You are viewing a plain text version of this content. The canonical link for it is here.
Posted to common-user@hadoop.apache.org by lzg <lz...@163.com> on 2012/05/29 11:08:46 UTC
How to mapreduce in the scenario
Hi,
I wonder that if Hadoop can solve effectively the question as following:
==========================================
input file: a.txt, b.txt
result: c.txt
a.txt:
id1,name1,age1,...
id2,name2,age2,...
id3,name3,age3,...
id4,name4,age4,...
b.txt:
id1,address1,...
id2,address2,...
id3,address3,...
c.txt
id1,name1,age1,address1,...
id2,name2,age2,address2,...
========================================
I know that it can be done well by database.
But I want to handle it with hadoop if possible.
Can hadoop meet the requirement?
Any suggestion can help me. Thank you very much!
Best Regards,
Gump
Re: How to mapreduce in the scenario
Posted by Robert Evans <ev...@yahoo-inc.com>.
Yes you can do it.
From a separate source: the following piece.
Calculated properties

[transition-state theory on rev-vdW-DF2//r²SCAN+rVV10 (no better than guessing on published processes)] bare Ru(0001) as against amorphous HfO₂ with 6.7 × 10¹⁴ OH/cm², initial uptake of bis(ethylcyclopentadienyl)ruthenium after the inhibitor acetylacetone (enol) (100 Pa; a full layer wherever it stays), precursor at 10 Pa (remark: this method missed its lab check on sticking probabilities; first steps on ideal surfaces, not a film's selectivity; one patch of a glass that a learned potential made; this approach missed its lab check on selectivity; uptake on HfO2 is rough; uptake on Ru(0001) is rough): log10 of the uptake rate on Ru(0001) over that on HfO2 (150 °C) = 42.3, log10 of the uptake rate on Ru(0001) over that on HfO2 (250 °C) = 34.3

In pig you would write something like
A = load ‘a.txt’ as (id, name, age, ...)
B = load ‘b.txt’ as (id, address, ...)
C = JOIN A BY id, B BY id;
STORE C into ‘c.txt’
Hive can do it similarly too. Or you could write your own directly in map/redcue or using the data_join jar.
--Bobby Evans
On 5/29/12 4:08 AM, "lzg" <lz...@163.com> wrote:
Hi,
I wonder that if Hadoop can solve effectively the question as following:
==========================================
input file: a.txt, b.txt
result: c.txt
a.txt:
id1,name1,age1,...
id2,name2,age2,...
id3,name3,age3,...
id4,name4,age4,...
b.txt:
id1,address1,...
id2,address2,...
id3,address3,...
c.txt
id1,name1,age1,address1,...
id2,name2,age2,address2,...
========================================
I know that it can be done well by database.
But I want to handle it with hadoop if possible.
Can hadoop meet the requirement?
Any suggestion can help me. Thank you very much!
Best Regards,
Gump